For now we are only seeing this issue on large machines (256 CPUs) and
only with 'sock' stat. I think the networking stack increase the stat on
one cpu and decrease it on another cpu much more often. So, this
negative sock is due to rstat flusher flushing the stats on the CPU that
has seen the decrement of sock but missed the CPU that has increments. A
typical race condition.

For easy stable backport, revert is the most simple solution. For long
term solution, I am thinking of two directions. First is just reduce the
race window by optimizing the rstat flusher. Second is if the reader
sees a negative stat value, force flush and restart the stat collection.
Basically retry but limited.

Signed-off-by: Shakeel Butt <shakeelb@google.com>
Cc: stable@vger.kernel.org # 5.15
---
 include/linux/memcontrol.h | 15 +++++++++++++--
 1 file changed, 13 insertions(+), 2 deletions(-)

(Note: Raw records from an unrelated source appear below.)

Task: estimate the DFT-r2SCAN result for the (001) surface of Zr2FeNi6 (space group C2/m).
Answer: γ_surf 2.2 J m⁻²

Task: estimate the r2SCAN+rVV10 result for orthorhombic Hg1 Tm2(210) surface (space group Pnma, no. 62).
Answer: γ_surf 1.4 J m⁻²

Task: estimate the DFT-r2SCAN result for the (101) surface of Pd2Al (space group Pnma).
Answer: γ_surf 1.7 J m⁻²

Task: estimate the DFT-r2SCAN result for trigonal O7 Rb2 Sc4(11-20) surface (space group P-31m, no. 162).
Answer: γ_surf 0.9 J m⁻²

Task: estimate the r2SCAN+rVV10 result for monoclinic Ga4 Hg1 Sb4 Te1(11-4) surface (space group Cm, no. 8).
Answer: γ_surf 0.6 J m⁻²

Task: estimate the r2SCAN+rVV10 result for orthorhombic Ca2Si(100) surface.
Answer: γ_surf 0.8 J m⁻²

Q: What does r2SCAN+rVV10 give for orthorhombic Cd1 Mg2 S2 Se1(110) surface (space group Cmc21, no. 36)?
A: The γ_surf is 0.6 J m⁻².

Task: estimate the r2SCAN+rVV10 result for tetragonal Ge1 In2 N4 Zn1(102) surface (space group I-42m, no. 121).
Answer: γ_surf 1.9 J m⁻²

Task: estimate the DFT-r2SCAN result for rhombohedral Hg4 Se5 Zn1(11-23) surface (space group R3m, no. 160).
Answer: γ_surf 0.2 J m⁻²

Task: estimate the DFT-r2SCAN result for tetragonal Mn6 Pt1 Rh1(112) surface (space group P4/mmm, no. 123).
Answer: γ_surf 1.7 J m⁻²

Q: What does DFT-r2SCAN give for the (0001) surface of CaCoIO6 (space group P312) (no spin)?
A: The γ_surf is 1.1 J m⁻².

Task: estimate the DFT-r2SCAN result for orthorhombic Ag4 S1 Te5(111) surface (space group Pmmn, no. 59).
Answer: γ_surf 0.2 J m⁻²

Task: estimate the DFT-r2SCAN result for hexagonal As1 Ti1(10-12) surface (space group P63/mmc, no. 194).
Answer: γ_surf 1.4 J m⁻²

Task: estimate the DFT-r2SCAN result for monoclinic Mo1 O6 Y2(221) surface (space group C2/c, no. 15).
Answer: γ_surf 0.9 J m⁻²

Q: What does r2SCAN+rVV10 give for orthorhombic Ga2 S2 Se2 Sr1(112) surface (space group Fddd, no. 70)?
A: The γ_surf is 0.6 J m⁻².

Task: estimate the DFT-r2SCAN result for hexagonal Cr1 Ru3(0001) surface (space group P63/mmc, no. 194).
Answer: γ_surf 2.5 J m⁻²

trigonal ordered In₀.₅Ga₀.₅P (space group P3m1); r2SCAN; volume 23.1 Å³ per atom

Calculated properties

HSE06 run on monoclinic HfO2, Zr–H complex (Zr(Hf)–H(i)), net spin 1 μB at charge 0 and 0 μB at charge -1, in a metastable form at charge -1 (remark: one charge is never the lowest (negative U); a lower electronic state was found; such barriers missed their lab check, and real ones can be far lower) finished: electron capture barrier Eb (classical, CCD, initial charge state q = 0) = 0.10 eV, activation barrier for capture of an electron at charge 0, Marcus model = 0.10 eV
HSE06 run on beta-Si3N4 (P63/m), S on N's site, on the N site with 3 Si neighbours at a mean 1.74 Å, net spin 1 μB at charge -2 and 0 μB at charge -3, in a metastable form at charge -3 (remark: it has rearranged away from the named sites; one charge is never the lowest (negative U); such barriers missed their lab check, and real ones can be far lower) finished: electron capture barrier Eb (classical, CCD, initial charge state q = -2) = 0.02 eV, activation barrier for capture of an electron at charge -2, Marcus model = 0.01 eV
r2SCAN run on 4H-SiC, P–vacancy complex (P(C)–Vac(Si)), on the hexagonal site of C and the quasi-cubic site of Si, net spin 1 μB at charge -2 and 0 μB at charge -3, in a metastable form at charge -3 (remark: the same atoms are lower as another defect; such barriers missed their lab check, and real ones can be far lower) finished: electron capture barrier Eb (classical, CCD, initial charge state q = -2) = 0.03 eV, activation barrier for capture of an electron at charge -2, Marcus model = 0.03 eV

amorphous Si3N4 surface with 4.3 NH2 nm⁻² and 4.3 NH nm⁻², reaction [C2H3O2]* + MoO2Br2 → Br* + [C2H3O2]MoO2Br at a full inhibitor layer of acetic acid (bound by AcOH + NH2* → C2H3O2* + NH3; 4.3 per nm²), 1.16 nm² cell, gas at 10 Pa
functional: transition-state theory on optB88-vdW//r2SCAN+rVV10
remark: not checked against measurements; from a constrained structure, not a true saddle; its edge-sharing tetrahedra may be unusually reactive; one patch of a glass that a learned potential made; the separated products may be too high; the slab has a lower form; with estimated vibrations
log10 of the net rate per site in s⁻¹ at 250 °C, ignoring competing reactions: -14.1
log10 of the net rate per site in s⁻¹ at 400 °C, ignoring competing reactions: -11.1
log10 of the net rate per site in s⁻¹ at 550 °C, ignoring competing reactions: -9.2

a-SiO2 with a surface OH coverage of 4.1 per nm², reaction O-[C3H9Si]* + MoO2Cl2 → O-MoO2Cl* + [C3H9Si]Cl at a full inhibitor layer of hexamethyldisilazane (bound by SiMe3(NHSiMe3) + H* → SiC3H9* + SiC3H11N; 2.8 per nm²), less one molecule per cell,, 1.45 nm² cell, gas at 10 Pa
functional: transition-state theory on rev-vdW-DF2//r2SCAN+rVV10
remark: not checked against measurements; one patch of a glass that a learned potential made; the slab has a lower form; with estimated vibrations
log10 of the net rate per site in s⁻¹ at 250 °C, ignoring competing reactions: -11.4
log10 of the net rate per site in s⁻¹ at 400 °C, ignoring competing reactions: -9.0
log10 of the net rate per site in s⁻¹ at 550 °C, ignoring competing reactions: -7.3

Simulation summary

When trigonal SnIn6Au2 in P-3m1 is calculated with r²SCAN, the DOS near E_F (about ±0.2 eV) is 0.321 states/eV per atom.

When the (110) surface of MoPt2Ag in P4/mmm (7.9 Å film) is calculated with r²SCAN, the DOS near E_F (about ±0.2 eV) is 0.674 states/eV per atom.

We ran r2SCAN+SOC on tetragonal Al5Ir4Ti in P4/mmm and found that its DOS near E_F (about ±0.2 eV) is 0.260 states/eV per atom.

We ran HSE06 on a (100) slab of Rh7V3 (approximately 13 Å thick, {110} in cubic notation, with gold replacing the outermost rhodium) and found that its DOS near E_F (about ±0.2 eV) is 0.503 states/eV per atom.

We ran r2SCAN+D3(BJ) on the tetragonal Pd2Y3(100) surface in P4/mbm (t_film = 3.8 Å) and found that its DOS near E_F (about ±0.2 eV) is 1.049 states/eV per atom.

When a (001) slab of AlY3Se2 (roughly 13 angstroms thick, using the ordered phase's crystallographic axes) is calculated with optPBE-vdW, the DOS near E_F (about ±0.2 eV) is 0.242 states/eV per atom.

When the tetragonal Rh2NbCa(110) surface in P4/mmm (t_film = 11.1 Å) is calculated with rVV10, the DOS near E_F (about ±0.2 eV) is 0.812 states/eV per atom.

We ran BEEF-vdW on the orthorhombic Ga3ZnY4(100) surface in Imm2 (t_film = 9.9 Å) and found that its DOS near E_F (about ±0.2 eV) is 1.097 states/eV per atom.

When the tetragonal Zn2AuLaGe(100) surface in I4mm (t_film = 8.5 Å) is calculated with PBEsol, the DOS near E_F (about ±0.2 eV) is 0.524 states/eV per atom.

We ran LDA on Sc3FeIn3Ge2 in P-62m and found that its DOS near E_F (about ±0.2 eV) is 0.428 states/eV per atom.

When BaMgAu2Zn2 in P-3m1 is calculated with r²SCAN, the DOS near E_F (about ±0.2 eV) is 0.501 states/eV per atom.

We ran BEEF-vdW on the tetragonal Sn4AgSe5(110) surface in I4/m (t_film = 13.0 Å) and found that its DOS near E_F (about ±0.2 eV) is 0.363 states/eV per atom.

We ran optB88-vdW on the orthorhombic In2RhLa(001) surface in Cmcm (t_film = 4.0 Å) (remark: doubtful) and found that its DOS near E_F (about ±0.2 eV) is 1.501 states/eV per atom.

We ran HSE06 on the rhombohedral GaCu2AgSc4(10-10) surface in R-3m (t_film = 6.7 Å) and found that its DOS near E_F (about ±0.2 eV) is 0.629 states/eV per atom.

We ran PBEsol on the tetragonal Pt2Fe(001) surface in I4/mmm (t_film = 17.0 Å) and found that its DOS near E_F (about ±0.2 eV) is 0.823 states/eV per atom, its spin polarization P close to the Fermi level is -24.88 %, its largest on-site spin moment is 2.986 μB, its MCA energy per film area (positive: easy axis, negative: easy plane) is 35.73 mJ/m² and its local orbital moment on the most magnetic species is 0.045 μB.

When the monoclinic ordered Hf0.5Ti0.5N(100) surface in C2/m (t_film = 13.9 Å) is calculated with optB86b-vdW, the DOS near E_F (about ±0.2 eV) is 0.453 states/eV per atom.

Computed values

crystal  space group  case  method  remark  result
MgAu2F8  C2/m  sheet, 2 layers  HISS+SOC  -  calculated band gap 5.10 eV
wurtzite beryllium oxide  -  point defect Cd(Be), 1 in every 18 substituted  DFT-HSE06  -  lattice constant a 2.744 Å; lattice constant c 4.457 Å; mean distance from the doped site to its 4 nearest neighbours 2.047 Å; change in volume per atom 6.455 %
Ba3NiO4  R-3c  K substituting for Ba, 1 in 12  DFT-PBEsol  -  net spin moment of the cell 9 μB; largest spin moment on one atom 1.356 μB
LaRhSn2  P2_1/m  -  DFT-PBEsol  -  volume 23.0 Å³ per atom
Sr2PtCuAl4  Pm  -  DFT-HSE06  -  calculated band gap 0.00 eV
Hf2Te8TiZr  C2/m  nanosheet, 2-layer  r2SCAN+D3(BJ)  -  density of states within about 0.2 eV of the Fermi level 0.253 states/eV per atom
N3NbTa2  P6_3/mmc  point defect V(Ta)×, cell size N_atoms = 48  TM  -  density of states within about 0.4 eV of the Fermi level 0.307 states/eV per atom
AsCs2Li4Sb  Pmm2  point defect Pb(Li) (next to 1 As, 3 Li and 2 Sb), 1 in every 16 substituted  DFT-HSE06  -  calculated widest gap near the Fermi level 1.222 eV; calculated gap between filled and empty levels 0.000 eV
MoNb3W4  P4mm  (110) slab, 4.5-Å-thick slab  DFT-PBEsol  -  work function 4.56 eV
CaFe2Si2  I4/mmm  (101) slab, 3.6-Å-thick slab  MACE-MPA-0 (machine-learned potential)  -  surface energy 1.68 J/m²
Ir4Co5  I4/mmm  -  DFT-PBEsol  -  lattice constant a 7.750 Å; lattice constant c 3.610 Å; density 16.29 g/cm³; mean distance to the nearest neighbour 2.547 Å; mean distance from Co to its 12 nearest neighbours 2.569 Å
Cu6Pd6Y  C2/m  point defect Cd(Pd) (site 3 of 3), 1 in every 12 substituted  DFT-PBEsol  -  density of states within about 0.4 eV of the Fermi level 0.359 states/eV per atom
Pd2Si  P-62m  Mn substituting for Si (site 1 of 2), 11.1% Mn  PBEsol+DMFT  -  largest lasting moment of a d shell in the paramagnet 4.232 μB; largest instantaneous moment of a d shell 4.295 μB
C2CrMo  P6_3/mmc  point defect Nb(Cr), 1 in every 8 substituted  DFT-r2SCAN  -  density of states within about 0.4 eV of the Fermi level 0.546 states/eV per atom
scheelite-type calcium molybdate  -  point defect Zn(Mo), 1 in every 4 substituted  DFT-PBEsol  doubtful: it relaxed to a cell whose proportions differ from the given one's by over 8%  net spin moment of the cell 4 μB; largest spin moment on one atom 0.650 μB
CsUAuTe3  Cmcm  -  PBEsol+SOC  -  density of states within about 0.4 eV of the Fermi level 0.912 states/eV per atom; largest spin moment on one atom 1.735 μB; largest orbital moment on one atom, in size 2.566 μB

diff --git a/include/linux/memcontrol.h b/include/linux/memcontrol.h
index 4d31ce55b1c0..6257867fbf95 100644
--- a/include/linux/memcontrol.h
+++ b/include/linux/memcontrol.h
@@ -987,19 +987,30 @@ static inline void mod_memcg_page_state(struct page *page,
 
 static inline unsigned long memcg_page_state(struct mem_cgroup *memcg, int idx)
 {
-	return READ_ONCE(memcg->vmstats.state[idx]);
+	long x = READ_ONCE(memcg->vmstats.state[idx]);
+#ifdef CONFIG_SMP
+	if (x < 0)
+		x = 0;
+#endif
+	return x;
 }
 
 static inline unsigned long lruvec_page_state(struct lruvec *lruvec,
 					      enum node_stat_item idx)
 {
 	struct mem_cgroup_per_node *pn;
+	long x;
 
 	if (mem_cgroup_disabled())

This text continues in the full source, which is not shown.